As an investigation to the first provincial-wide banning of Pit Bull dogs, I recorded the last of the species in Ontario. The result of an open call in the Toronto area led to 32 portraits. Because the ban prohibits any new Pit Bull dogs, or Pit Bull-types from being brought into the province, or for new litters from being bred, these are the last of their kind.
6, Individually framed, 60 x 48 inches each
3 of 6 Full pieces shown with details and Installation
"Black" also shown (extension beyond Nudes)
By duplicating the grid of nude hosiery and rubbing the two nudes close together, I recorded the moiré pattern that occurs when two weaves do not match up and distribute their proportions unevenly. The result is a very organic pattern resembling knots on trees, tiger stripes, or optical illusions. The illusion changes dependent on the viewers positioning, or in this case -the positioning of the camera.
6 Individually framed, 60 x 48 inches each
3 of 6 shown, plus 3 details, and Installation at Republic Gallery
Six large-scale monochromatic photographs depict an enlarged recording of the weaving patterns and details of sheer women's panty-hose. Each nude shade depicts its own marks from the wearing and wearing down of the surface. The nudes test the idea of imitation and actual flesh, synthetic and organic structures, and the grid vs. the cloud.
|Series: Nail Polish Drops
Individually framed, 8, 28 x 18 inches each
Gold, Blue, Copper, Lead, Lead Detail, Silver, Bronze
Installation at Republic Gallery, Vancouver
Different nail lacquers are dropped into water where they take on organic and natural characteristics. The purity of the water, which alters their shape, represents an unconscious environment that has no set motives. The drips suggest expressionistic performance painting caught in action, and comment on notions of autonomy and abstraction.

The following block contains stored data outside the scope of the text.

We ran r²SCAN ΔSCF on r²SCAN+rVV10 geometries on an In atom (in C2H6In; bonded to 2 C, and to O and Ge of the surface) of reacted InMe3 (split into C2H6In (on Ge and O) and CH3 (on Si)) on dimer-reconstructed Si₀.₅Ge₀.₅(100) bearing OH on Si and H on Ge in all dimers, in an alternating left-right pattern along the row (coverage 0.82 × 10¹⁴ cm⁻²) (remark: its lab check passed, but had no case like this; one random arrangement of the alloy; its calibration, in a metal, may not carry over; other products may be lower) and found that its In 3d5/2 XPS binding energy referred to the vacuum level of the surface before adsorption and calibrated to a single measured peak is 448.82 eV.
We ran PBE0-D3(BJ)//ωB97X-D3(BJ) on dissociative electron capture by TeO₂(OH) in the gas phase giving TeO₂ + OH⁻ (remark: not checked against measurements) and found that its thermodynamic threshold (T = 0 K) is 0.09 eV.
We ran r²SCAN on a Ga atom (with a share of the trapped electrons; neighbours O at 1.94, 1.96, 2.00 and 2.28 Å; nearest metal Ga at 2.54 Å; 1.53 Å from the defect) at an O vacancy (charge 0; the missing O was bonded to 3 Ga; nearest metals Ga at 1.5 Å, Ga at 1.7 Å, Ga at 2.0 Å, Ga at 2.8 Å and Ga at 3.1 Å) in amorphous Ga2O3 (remark: not checked against measurements; a learned potential made the glass; with the core hole its sign may differ) and found that its initial-state gallium 1s core-electron binding energy minus its mean value in the film without defects is 0.20 eV and its initial-state Ga 1s core-level binding energy shift relative to the same atom in the defect-free structure is 0.20 eV.
We ran transition-state theory on RPBE//r²SCAN+rVV10 on the reaction O-H* + AlCl3 → O-AlCl2* + HCl (first ligand exchange) on α-cristobalite SiO₂(101) with 4.9 Q3 silanols (single Si-OH) per nm² (1.63 nm² supercell) (remark: r2SCAN+rVV10 missed its lab check on barriers; a lower path may exist) and found that its log₁₀ of the first-order rate constant for reaction from the adsorbed state, in s⁻¹, at 100 °C is 2.1, its log₁₀ of the first-order rate constant for reaction from the adsorbed state, in s⁻¹, at 200 °C is 4.2, its log₁₀ of the first-order rate constant for reaction from the adsorbed state, in s⁻¹, at 300 °C is 5.6 and its log₁₀ of the first-order rate constant for reaction from the adsorbed state, in s⁻¹, at 400 °C is 6.5.
We ran HSE06 (partly with r²SCAN force constants) + T-matrix and Boltzmann transport on an Al atom occupying a B lattice site (Al_B) in c-boron phosphide (defect conc. 1E20/cm³, charge 0) (remark: the same calculation in r2SCAN missed its lab check) and found that its lattice thermal conductivity at 300 K with defect scattering from the mass difference only is 402 W/m·K and its κ_lat at 300 K with the defect modeled as a pure force-constant perturbation is 280 W/m·K.
We ran HSE on chlorine incorporated in place of oxygen in an amorphous oxide of In, Ga and Zn in the atomic ratio 1:3:6 (at EF = E_CBM, against ½Cl₂ and ½O₂) (remark: a learned potential made the glass; not checked against measurements) and found that its SD of E_form over sites (charge state +1) is 0.73 eV.
We ran r²SCAN+rVV10 on single Bi atom on freestanding monolayer h-BN with a tetravacancy (one N and its three nearest neighbours missing) (adsorption site, 68-atom periodic sheet) and found that its highest occupied eigenvalue aligned to the electrostatic vacuum potential on the atom's side is -5.70 eV and its LUMO level, with the atom-side vacuum level as zero is -4.90 eV.
We ran LDA on r²SCAN+rVV10 geometries on a freestanding ZrO₂ membrane with (-111) faces and 5 cation layers, derived from the monoclinic P21/c polymorph (with 4 adsorbed HF per face in a 44 Å² surface unit cell) (remark: not checked against measurements; sensitive to the arrangement of H) and found that its unsigned vacuum potential jump ΔV_vac between opposite faces is 0.00 eV.
We ran r²SCAN+rVV10//rev-vdW-DF2 on the step in which adsorbed WBr₅ and adsorbed SiCl₃ react to give adsorbed WBr₄ and adsorbed SiBrCl₃ on Si-terminated tetragonal WSi₂(112) (remark: the same calculation in rev-vdW-DF2 missed its lab check; further bonds break past the saddle) and found that its ETS − EIS, with the reactants adsorbed separately as the initial state is 1.32 eV.
We ran transition-state theory on rev-vdW-DF2//r²SCAN+rVV10 on the reaction N-H* + SiH2I2 → N-SiH2I* + HI on NH₂/NH-terminated amorphous Si₃N₄ (4.3 NH₂/nm², 4.3 NH/nm²) (surface cell area 1.16 nm², p = 10 Pa) (remark: this method missed its lab check on sticking probabilities; its edge-sharing tetrahedra may be unusually reactive; one patch of a glass that a learned potential made; the adsorbed by-product has given its proton to another atom; the adsorbed molecule has a nearly broken bond; the slab has a lower form) and found that its log₁₀ of the net reaction rate per surface site (s⁻¹) at 150 °C, side reactions ignored is 2.8, its log₁₀ of the net reaction rate per surface site (s⁻¹) at 250 °C, side reactions ignored is 1.9, its log₁₀ of the net reaction rate per surface site (s⁻¹) at 350 °C, side reactions ignored is 1.3 and its log₁₀ of the net reaction rate per surface site (s⁻¹) at 450 °C, side reactions ignored is 0.8.
When Mo(CO)6 adsorbed on a full inhibitor layer of benzenethiol (bound by PhSH → C6H5* + S* + ½ H2; 2.0 per nm²), less one molecule per cell, on bare W(110) (1.48 nm² cell) is calculated with transition-state theory on r²SCAN+rVV10 (remark: not checked against measurements; with estimated vibrations), the log10 of the molecular desorption rate constant in s⁻¹ at 150 °C is 11.5.
We ran scalar-relativistic ωB97M-V on the silicon–manganese neutral-atom pair in isolation (lowest state identified, atoms colliding head-on, vs. initial relative kinetic energy) (remark: not checked against measurements) and found that its r_min(E = 1 eV) is 1.760 Å, its r_min(E = 3 eV) is 1.633 Å, its r_min(E = 10 eV) is 1.397 Å, its r_min(E = 30 eV) is 1.154 Å, its r_min(E = 100 eV) is 0.898 Å and its r_min(E = 300 eV) is 0.674 Å.
When the reaction Cu(iPr-amd)* + O* → Cu* + CH3CH(CH3)NC(CH3)(O)NCH(CH3)CH3* on Cu(111) (iPr-amd: N,N'-diisopropylacetamidinate) is calculated with harmonic transition-state theory on rev-vdW-DF2 (remark: this method missed its lab check on barriers), the log10 of the site-normalized forward rate constant in s⁻¹ at unit coverages, 200 °C is -5.0, the log10 of the site-normalized forward rate constant in s⁻¹ at unit coverages, 300 °C is -2.0, the log10 of the site-normalized forward rate constant in s⁻¹ at unit coverages, 400 °C is 0.1 and the log₁₀(k_−1/s⁻¹), reverse step, per site with θ = 1 for each reacting adsorbate, T = 300 °C is 11.7.
When a recoiling Si atom in Si (Fd-3m) (bonded to 4 Si, 144-atom cell at 0 K, kicked along [0.03 -1 0.37], 43° from pointing at a bonded neighbour, on a line that passes 1.2 Å from the Si atom 4.3 Å ahead) is calculated with r²SCAN molecular dynamics, the greatest distance of the primary recoil atom from its original site for an initial kinetic energy of 17.2 eV is 4.69 Å.
We ran PBEsol on HSE06 geometries on a C atom occupying an O lattice site (C_O) in alpha-alumina (#167) (charge +3, spin 1/2, about C1 symmetry, nucleus: Al with 5 O at 1.76 to 2.07 Å and 1 C at 2.16 Å, 2.16 Å from the atom with the most spin) (remark: the isotropic part lacks core polarization) and found that its ²⁷Al isotropic hyperfine coupling constant is 38.6 MHz and its ²⁷Al dipolar hyperfine coupling b (A∥ = a_iso + 2b) is 4.95 MHz.
When the aqueous cleavage of the Si-N bond of Si(CH3)(OH)2-NHSiH3 (a cluster model of SiCN) by H3PO4 (3 further explicit waters, etchant at 1 mol/L, associative path) is calculated with ωB97M-V/SMD//B3LYP-D4 (remark: this method missed its lab check), the free energy of the pre-reaction complex with respect to the isolated reactants at 25 °C is 20.7 kJ/mol, the G(TS1) − G(separated reactants) for Si–O formation at 25 °C is 43.7 kJ/mol, the Gibbs free energy of the intermediate (adduct) relative to the separated reactants at 25 °C is 9.7 kJ/mol, the Gibbs free energy of TS2 (Si–N bond cleavage) relative to the separated reactants at 25 °C is 11.1 kJ/mol and the product-complex free energy at 25 °C, referenced to the free reactants is -34.6 kJ/mol.
We ran LAK on r²SCAN geometries on an O atom (bonded to 1 Ga and 2 Zn; to 1 Ga and 3 Zn without the defect; 2.94 Å from the defect) at an O vacancy (charge 0; the missing O was bonded to 2 Ga and 2 Zn; nearest metals Zn at 1.6 Å, Ga at 1.6 Å, Zn at 2.2 Å, Ga at 2.3 Å and Ga at 3.2 Å) in amorphous gallium-zinc oxide (5:1 Ga:Zn) (remark: such values missed their lab check; a learned potential made the glass) and found that its electric quadrupole coupling constant C_Q of the O-17 nucleus is 4.03 MHz.
We ran non-spin-polarized r²SCAN+rVV10//rev-vdW-DF2 in VASP on SiClF* → SiF* + Cl* on NiSi(010) (remark: the same calculation in rev-vdW-DF2 missed its lab check; these minima needn't be the lowest) and found that its ETS − E_min, with min the local minimum just before the transition state is 0.065 eV and its reverse barrier from the local minimum just after the transition state is 0.465 eV.
When Mo on Ta's site in Ta2N (P-31m) is calculated with r²SCAN (remark: not checked against measurements), the solution energy of Mo relative to bulk Mo and bulk Ta is 1.07 eV.
When the reaction Hf(NMe2)4 → C8H23HfN4* + H* (by C-H scission; Hf(NMe2)4 = tetrakis(dimethylamido)hafnium) at a full inhibitor layer of ethanol (bound by EtOH → C2H5O* + ½ H2; 5.9 per nm²) on bare Mo(110) (1.54 nm² cell) is calculated with optB88-vdW//r²SCAN+rVV10 (remark: not checked against measurements), the reaction energy from the separated reactants to the adsorbed products is 0.24 eV.
When an O atom (bonded to 1 In, 1 Ga and 1 Zn; to 2 In and 1 Zn without the defect; 2.55 Å from the defect) at interstitial H (charge -1; as H on metal; nearest metals In at 1.8 Å, In at 2.0 Å, Ga at 2.7 Å, Zn at 2.7 Å and Zn at 3.0 Å) in a-InGaZnO₄ is calculated with LAK on r²SCAN geometries (remark: such values missed their lab check; a learned potential made the glass; usually not the lowest form at this charge; includes a lasting rearrangement of the glass), the electric quadrupole coupling constant C_Q of the O-17 nucleus is 2.11 MHz.
We ran PBE0-D3(BJ)//ωB97X-D3(BJ) on the gas-phase dissociative electron attachment e⁻ + Si(NH2)(NMe2)3 → Si(NMe2)3 + NH2⁻ (remark: not checked against measurements) and found that its thermodynamic threshold (T = 0 K) is 3.99 eV.
We ran HSE06+D3(BJ)//r²SCAN+rVV10 on Sn_4 cluster supported on a WSe₂ monolayer (lowest-energy geometry found, no chemical reaction with the support) (remark: the same calculation in r2SCAN+rVV10 missed its lab check; the flat form isn't level) and found that its binding energy per atom relative to isolated adatoms (positive = bound) is 1.46 eV, its mean adsorption energy per atom relative to free atoms (positive = exothermic) is 2.67 eV and its fragmentation energy, N → 2 + 2 atoms, both fragments adsorbed is 2.44 eV.
We ran rev-vdW-DF2 on the reaction Ru(C6H6)(chd)* → Ru(cyclo[CCHCHCHCHCH])(chd)* + H* on Ru(0001) precovered with 2.5 CN per nm² (1.59 nm² cell, chd: 1,3-cyclohexadiene) (remark: this method missed its lab check on clean surfaces' barriers; the clean surface's cell may differ in width) and found that its difference in gas-referenced transition-state energy between the covered and clean surfaces (covered − clean) is -0.26 eV.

Industrial paint pigments are replaced by cosmetic nail lacquer, intended for vanity and ornamentation of the feminine subject. Chrome material polishes were chosen as a way of accessing a masculine tone of ornamentation. Lead, copper, gold, silver and bronze are liquefied from their original use of decorating motorcycles and cars, or acting as competitive sports metal winnings.
|Series: Nail Polish Drops
18, Individually framed, 12 x 12 inches each
5 of 18 images and detail shown
Small precious gems start to appear when nail laquer is dropped into water. The preciousness of pearls and gems remind us of 'natural' and 'valuable' charms used to adorn a woman's neck for the sake of womanliness. The synthetic quality of the lacquer pigments mimic, as well as transform, the concept of the pearl.
Tricky/Gullible is a piece in response to the many ways art objects are understood and interacted with. Taken from a childhood game, the very nature of illusion and manipulation become frustrating and inspiring, provoked and believed.
|February 2003, 2003
28, 8 x 8 inches each C-Prints
1 Week excerpt & Installation at Gallery 44 and Belkin Art Gallery
February 2003 consists of 28 photographed shower tiles adhered to the wall in a row. The piece documents the remnants of hair left on the tiles after performing the daily ritual of showering. The hair reminds one of decay and ageing as well as acting as a reflection on the conventional notion of feminine beauty and power carried through long strands of hair. The documentary aesthetic imitates conceptual photography as well as expressionistic drawings.
(Yellow, Purple, Orange, Brown, Blue, Red, Green and Pink)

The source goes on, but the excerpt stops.